The ASM alert.log had corresponding messages:
2018-03-16 09:11:48.567000 +01:00 NOTE: client COMA1:COMA:odax5-c dismounting group 3 (RECO) NOTE: client COMA1:COMA:odax5-c dismounting group 3 (RECO) NOTE: client COMA1:COMA:odax5-c dismounting group 3 (RECO) NOTE: client COMA1:COMA:odax5-c dismounting group 3 (RECO) NOTE: client COMA1:COMA:odax5-c dismounting group 3 (RECO) NOTE: client COMA1:COMA:odax5-c dismounting group 3 (RECO) NOTE: client COMA1:COMA:odax5-c dismounting group 3 (RECO) NOTE: client COMA1:COMA:odax5-c dismounting group 3 (RECO)
Oh sh… you might think, and that was exactly what I thought at that time. So I checked the ASM diskgroups, disks etc. but did not find anything that could be a problem.
So after a while of thinking, the idea came up that it might be related to the backup stuff in the controlfile.
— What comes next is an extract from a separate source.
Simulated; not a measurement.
{"formula": "CuTaO3", "space_group": "R-3", "property": "refractive index and optical absorption", "method": {"name": "r²SCAN by independent particles, moved to HSE06's gap, without excitons, local fields, phonons or spin–orbit coupling", "program": "dft", "known_error": "In our tests on 54 crystals with direct gaps over 1.2 eV, it missed the refractive index measured below the gap by 3% on average, while Abbe numbers were about a quarter too high, and absorption near the edge was often only half the measured."}, "notes": ["The onsets share the error of HSE06's gap. In our tests on 25 oxides of early transition metals to which it gave 2 to 4 eV, HSE06 missed the measured gap, mostly an edge of absorption, by 0.4 eV on average, and was usually too wide.", "Coordinates of k are in the reciprocal axes of the conventional cell.", "The remaining notes are on the crystal's structure and ground state.", "r²SCAN binds monovalent Cu in oxides too weakly against divalent Cu and the metal, by about 0.1 eV for each Cu atom in our test against measurement. So it makes Cu₂O unstable against CuO and Cu, though the real one is stable.", "r²SCAN puts Cu's and Ag's filled d levels too high, so such a compound's gap is typically 0.8 to 1.5 eV too narrow, and can close."], "caution": "The crystal's structure or ground state is in some doubt; see the notes after the results.", "structure": {"cell": {"a": 5.281, "c": 14.358}, "sites": [["Cu", "6c", 0, 0, 0.12], ["Ta", "6c", 0, 0, 0.3475], ["O", "18f", 0.012, 0.3749, 0.9242]], "relaxed_in": "r²SCAN", "starting_structure": "a calculated one from the Open Quantum Materials Database"}, "values": {"refractive_index_at_long_wavelengths": 2.42, "electronic_permittivity": 5.88, "refractive_index_at_589_nm": 2.62, "refractive_index_at_589_nm_by_polarisation": {"across c": 2.69, "along c": 2.48}, "birefringence_at_long_wavelengths": 0.181, "birefringence_at_589_nm": 0.216, "abbe_number": 7.5, "onset_of_direct_absorption_at_1_per_μm_eV": 2.99, "onset_above_band_gap_eV": 0.01, "onset_of_direct_absorption_at_10_per_μm_eV": 3.1, "direct_absorption_at_589_nm_per_μm": 0, "efficiency_of_an_ideal_solar_cell_0.5_μm_thick_by_direct_absorption_percent": 4.7}, "ground_state": {"method": "r²SCAN", "program": "dft", "energy_above_hull_meV_per_atom": 146, "magnetic_order": "none"}, "notes_on_the_results": {"notes": ["Every transition is moved up by 1.31 eV, which makes the least direct gap 2.98 eV, as in HSE06. That is also its band gap.", "The transition across r²SCAN's least direct gap, at a point near k = (0.09, 0.4, 0.4), is weak: its Kane energy 2|p|²/m is 0.04 eV, as a mean over polarisations (0.05 across c and 0.01 along c). No transition at that point up to 3.0 eV higher has a mean Kane energy of 1 eV.", "The polarisations' onsets lie close together: their spread, from where one reaches 1 per μm to where all do, is 0.02 eV.", "Up to 10 eV, the mean ε₂, smoothed by 0.1 eV, has peaks of 9.7 at 4.0 eV and 6.1 at 7.5 eV.", "Sunlight (AM1.5G) offers 2.0 mA/cm² above the band gap of 2.98 eV, of which a film 500 nm thick on a mirror, with no reflection at its front, absorbs 1.9. With only the radiative loss of a perfect absorber with that gap, a film's efficiency would be 4.7%.", "The remaining notes are on the crystal's structure and ground state.", "Another structure of this formula, one from the Materials Project in space group C2/m, lies 104 meV per atom below the crystal."]}, "run_times": {"this_property": ["HSE06 single point with band energies (10 atoms, 98 k-points, bands at 8 k-points): 22 s on 16 vCPUs (AMD EPYC).", "r²SCAN single point with independent-particle optics (10 atoms, 162 k-points, 81-point k-mesh for the optics, 88 bands, k·p interpolation between the k-points): 32 s on 4 vCPUs (AMD EPYC).", "r²SCAN single point with independent-particle optics (10 atoms, 162 k-points, 1 k-point for the optics, 25 empty bands): 10 s on 4 vCPUs (AMD EPYC).", "Together these used 8.7 vCPU-minutes."]}}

So I checked that and tried to unregister a backupiece manually. I used the undocumented DBMS_BACKUP_RESTORE package for that, so do this at your own risk.
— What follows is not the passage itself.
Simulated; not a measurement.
{"formula": "Fr2NiCrS4", "space_group": "P-1", "property": "magnetic ground state among collinear orders", "method": {"name": "r²SCAN+rVV10", "program": "dft", "known_error": "On insulators without a U in our tests, it told rightly whether a magnet has a net moment or is an antiferromagnet in 124 of 135, missed measured ordered moments by 0.4 μB on average, and gave an order to 9 of 22 that really have none."}, "notes": ["The moments are spins alone, and a site's is that within a sphere whose radius is about 0.4 of its atom's shortest bond.", "A label such as Ni2 counts that element's sites, in the structure's order.", "The values with spin–orbit coupling rest on a further run, with no atom moved and the spins started along c. All the others leave it out.", "Nearly all the compounds of Fr from which the hull is built are copies of like elements' compounds, so a missing competing phase is likelier than usual.", "r²SCAN's large moments can open a gap in a chalcogenide or pnictide of Fe, Co or Ni that is really a metal, as FeSe is, though a real gap may also be over twice as wide."], "caution": "Some of these results are doubtful; see the notes after them.", "structure": {"cell": {"a": 7.424, "b": 10.804, "c": 12.691, "alpha": 99.77, "beta": 94.67, "gamma": 107.6}, "sites": [["Fr", "2i", 0.0245, 0.2748, 0.0982], ["Fr", "2i", 0.15, 0.9072, 0.6031], ["Fr", "2i", 0.3485, 0.6073, 0.3981], ["Fr", "2i", 0.4731, 0.2229, 0.8928], ["Ni", "2i", 0.1975, 0.4513, 0.7506], ["Ni", "2i", 0.3221, 0.0769, 0.2489], ["Cr", "2i", 0.0624, 0.813, 0.2511], ["Cr", "2i", 0.4379, 0.6874, 0.7514], ["S", "2i", 0.0306, 0.9557, 0.1542], ["S", "2i", 0.0471, 0.6216, 0.1548], ["S", "2i", 0.1649, 0.2479, 0.6515], ["S", "2i", 0.1646, 0.5929, 0.653], ["S", "2i", 0.3377, 0.2675, 0.3465], ["S", "2i", 0.3386, 0.923, 0.3479], ["S", "2i", 0.4506, 0.873, 0.8502], ["S", "2i", 0.4744, 0.5511, 0.8499]], "relaxed_in": "r²SCAN+rVV10", "starting_structure": "a guess, made by putting other elements into another crystal's structure, with its cell estimated from like compounds, by learned potentials and a fit to DFT's volumes"}, "values": {"magnetic_order": "antiferromagnetic", "kind_of_order_is_decided_in_this_method": true, "net_moment_μB_per_formula_unit": 0.0, "site_moments_μB": {"Ni2": [1.03, -1.03], "Ni1": [1.03, -1.03], "Cr1": [1.82, -1.82], "Cr2": [1.15, -1.15], "S5": [0.09, -0.09], "S3": [0.1, -0.1], "S6": [0.1, -0.1], "S4": [0.09, -0.09], "S2": [0.1, -0.1], "S7": [0.09, -0.09], "S1": [0.1, -0.1], "S8": [0.09, -0.09]}, "with_spin_orbit": {"sizes_of_spin_moments_μB": {"Ni": 1.02, "Cr": {"from": 1.14, "to": 1.82}}}, "without_it_on_the_same_k_points": {"sizes_of_spin_moments_μB": {"Ni": 1.03, "Cr": {"from": 1.15, "to": 1.82}}}, "list_of_orders": [{"order": "spins opposed in all of the Cr–Ni pairs at 2.78 Å, none at 6.88 Å and half of the Ni–Ni pairs at 7.22 Å", "energy_meV_per_magnetic_atom": -52}, {"order": "spins opposed in all of the Cr–Ni pairs at 2.78 Å, all at 6.88 Å and half of the Ni–Ni pairs at 7.22 Å", "energy_meV_per_magnetic_atom": -51}, {"order": "Cr opposed to Ni (spins opposed in all of the Cr–Ni pairs at 2.78 Å, all at 6.88 Å and none of the Ni–Ni pairs at 7.22 Å)", "energy_meV_per_magnetic_atom": -49}, {"order": "the ground state's order (spins opposed in all of the Cr–Ni pairs at 2.78 Å, all at 6.88 Å and all of the Ni–Ni pairs at 7.22 Å)", "energy_meV_per_magnetic_atom": -43}, {"order": "parallel spins", "energy_meV_per_magnetic_atom": 0}]}, "ground_state": {"method": "r²SCAN+rVV10", "program": "dft", "energy_above_hull_meV_per_atom": 36}, "notes_on_the_results": {"notes": ["By their coarse meshes of k-points, the list's energies can be several meV off.", "The crystal's relaxation began in space group Fddd with 16 atoms in the primitive cell, and didn't keep that symmetry.", "Spins are opposed in all of the Cr2–Ni1 pairs at 2.63 Å and in all of the Cr2–Ni2 pairs at 2.63 Å. The spins form (110) layers 1.3 Å apart, two up and two down.", "This is the lowest state found from 27 collinear starts. The list's distances and energies, per Ni or Cr atom, are from rougher runs with fewer k-points, on one structure from earlier in the search, far from the final one. With the two compared states relaxed and with the full k-points, this state lies 8.4 meV per Ni or Cr atom below the state that parallel spins led to. The order that is lowest in the list has no final run to set against this one, so the pattern of the opposed spins is in doubt. Some spins of a parallel start turned over by themselves, so there is no relaxed parallel state to compare with. The list leaves out further states, from −1.9 up.", "The ground state's band edges weren't searched for again with spin–orbit coupling, so its gap with that may be too wide."]}}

SQL> select RECID, STAMP, SET_STAMP, SET_COUNT, HANDLE, PIECE# from v$backup_piece 2 where handle like '+%' and rownum=1; RECID STAMP SET_STAMP SET_COUNT PIECE# HANDLE --------- ---------- ---------- ---------- ------ ---------------------------------------------------------------------------- 129941 969656433 969656431 130820 7 +RECO/COMAX6/BACKUPSET/2018_03_01/nnndn1_tag20180301t210006_0.2815.969656433 SQL> exec dbms_backup_restore.changebackuppiece( - 2 recid => 129941, - 3 stamp => 969656433, - 4 set_stamp => 969656431, - 5 set_count => 130820, - 6 pieceno => 7, - 7 handle => '+RECO/COMAX6/BACKUPSET/2018_03_01/nnndn1_tag20180301t210006_0.2815.969656433', - 8 status => 'D' - 9 );
During the PL/SQL call I saw exact one message like the ones above in the alert.log. That explains te behaviour. During the “catalog” call from RMAN, an implicit crosscheck takes place. Since this tries to access the files in the RECO diskgroup and there is really nothing in that diskgroup except an ACFS volume, this error is being thrown.
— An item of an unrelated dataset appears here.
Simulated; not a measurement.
{"formula": "Ca3Bi4", "space_group": "Cmcm", "property": "relaxed structure and formation energy", "method": {"name": "r²SCAN+rVV10", "program": "dft", "known_error": "On compounds with a large volume per atom in our tests, it missed measured formation enthalpies by 0.06 eV per atom and volumes by 1.7% on average. Its competing phases and elements may have used any of our builds. Put on one zero, their energies agreed within 0.13 meV per atom in nine of ten, but about one magnetic run in fifty ended in another state."}, "notes": ["A learned potential took the relaxation's first steps, and DFT finished it. No distortion of lower symmetry was looked for, except any that an order of spins or orbitals brings, so the crystal may be unstable against one.", "The values with spin–orbit coupling rest on a further run, with no atom moved. All the others leave it out.", "The hull is built from a list of measured and predicted phases of these elements, in the same method. Most of those were relaxed by a learned potential and then loosely by DFT, which in a few left the potential's cell as it was.", "Without spin–orbit coupling, which lowers free atoms of Tl, Pb, Bi and Po, the cohesive energy is too high.", "The states at the Fermi level are averaged over about 0.1 eV.", "A label such as Ca1 counts that element's sites, in the structure's order.", "The formation energy is relative to fcc Ca and rhombohedral Bi.", "Our list of phases has no other structure of this formula, so none was compared."], "values": {"formation_energy_eV_per_atom": -0.762, "energy_above_hull_meV_per_atom": 48, "cohesive_energy_eV_per_atom": 3.17, "band_gap_eV": 0.0, "states_at_fermi_level_per_eV_per_atom": 0.38, "unenhanced_sommerfeld_coefficient_mJ_per_K2_per_mol_of_atoms": 0.89, "density_g_per_cm3": 7.11, "volume_Å3_per_atom": 31.89, "magnetic_order": "none", "formation_energy_with_spin_orbit_eV_per_atom": -0.756, "band_gap_with_spin_orbit_eV": 0.0, "states_at_fermi_level_with_spin_orbit_per_eV_per_atom": 0.42, "dimensions_of_bonding": 3, "is_polar": false, "nearest_neighbours_Å": {"Bi–Bi": 3.21, "Ca–Bi": 3.24}, "neighbours": {"Ca1": "7 Bi (1 at 3.24, 4 at 3.29 and 2 at 3.60 Å) [2 more Bi at 4.26 Å]", "Ca2": "8 Bi at 3.33 to 3.57 Å", "Bi1": "4 Bi at 3.31 Å and 4 Ca at 3.33 Å", "Bi2": "2 Bi at 3.21 Å and 7 Ca (1 at 3.24, 4 at 3.39 and 2 at 3.60 Å)", "Bi3": "3 Bi (1 at 3.21 and 2 at 3.31 Å) and 6 Ca at 3.29 to 3.57 Å"}, "lowest_mixture_of_other_formulas": [{"formula": "CaBi2", "space_group": "Cmcm", "share_of_atoms": 0.5, "formation_energy_eV_per_atom": -0.641, "structure_is_from": "the Materials Project"}, {"formula": "Ca11Bi10", "space_group": "I4/mmm", "share_of_atoms": 0.5, "formation_energy_eV_per_atom": -0.98, "structure_is_from": "the Materials Project"}], "energy_above_that_mixture_meV_per_atom": 48}, "structure": {"cell": {"a": 4.451, "b": 12.138, "c": 16.527}, "sites": [["Ca", "4c", 0, 0.0854, 0.25], ["Ca", "8f", 0, 0.3445, 0.0965], ["Bi", "4a", 0, 0, 0], ["Bi", "4c", 0, 0.8188, 0.25], ["Bi", "8f", 0, 0.3621, 0.6087]], "relaxed_in": "r²SCAN+rVV10", "before_relaxation": {"source": "a calculated one from the Alexandria database", "space_group": "Cmcm", "cell": {"a": 4.51, "b": 12.289, "c": 16.707}, "sites": [["Ca", "4c", 0, 0.0827, 0.25], ["Ca", "8f", 0, 0.3424, 0.0964], ["Bi", "4a", 0, 0, 0], ["Bi", "4c", 0, 0.8163, 0.25], ["Bi", "8f", 0, 0.3646, 0.6084]]}}, "notes_on_the_results": {"notes": ["The relaxed crystal is itself among the listed phases, one from Alexandria.", "No lower state came from starting with parallel or opposed spins."]}, "run_times": {"relaxation_and_ground_state": ["The learned potential PET-MAD, first guess at the structure, which DFT may not use (14 atoms): 15 s on 4 vCPUs (AMD EPYC).", "r²SCAN+rVV10 single point, 11 runs: from 12 s (14 atoms, 24 k-points, spin-polarised) to 3.2 min (14 atoms, 96 k-points, spin-polarised, light settings) on 4 vCPUs, summing to 11 min.", "r²SCAN+rVV10 relaxation (14 atoms, 96 k-points, 7 steps): 4 s on one H100 GPU.", "r²SCAN+rVV10 single point with band energies (14 atoms, 120 k-points, bands at 112 k-points): 34 s on 16 vCPUs (AMD EPYC).", "r²SCAN+rVV10 single point with density of states (14 atoms, 54 k-points, 432-point k-mesh for the density of states): 71 s on 4 vCPUs (Intel Xeon Platinum 8259CL).", "r²SCAN+rVV10+SOC single point with density of states (14 atoms, 54 k-points, 432-point k-mesh for the density of states): 55 s on 16 vCPUs (AMD EPYC).", "Together these used 72 vCPU-minutes and 4 s of an H100."]}}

That means, I need to get rid of all these records. A simple PL/SQL block helped me doing that.
SQL> set serveroutput on SQL> begin 2 for rec in (select RECID, STAMP, SET_STAMP, SET_COUNT, HANDLE, PIECE# 3 from v$backup_piece 4 where HANDLE like '+%' 5 ) loop 6 dbms_output.put_line('deleting ''' ||rec.handle); 7 dbms_backup_restore.changebackuppiece( 8 recid => rec.recid, 9 stamp => rec.stamp, 10 set_stamp => rec.set_stamp, 11 set_count => rec.set_count, 12 pieceno => rec.piece#, 13 handle => rec.handle, 14 status => 'D' 15 ); 16 end loop; 17 end; 18 /
It took a while and caused again a lot of messages in both, the database and the ASM alert.log, but finally I was able to run RMAN commands successfully again.
Maybe this helps you solve such issues, but be aware of the fact that using DBMS_BACKUP_RESTORE is not supported.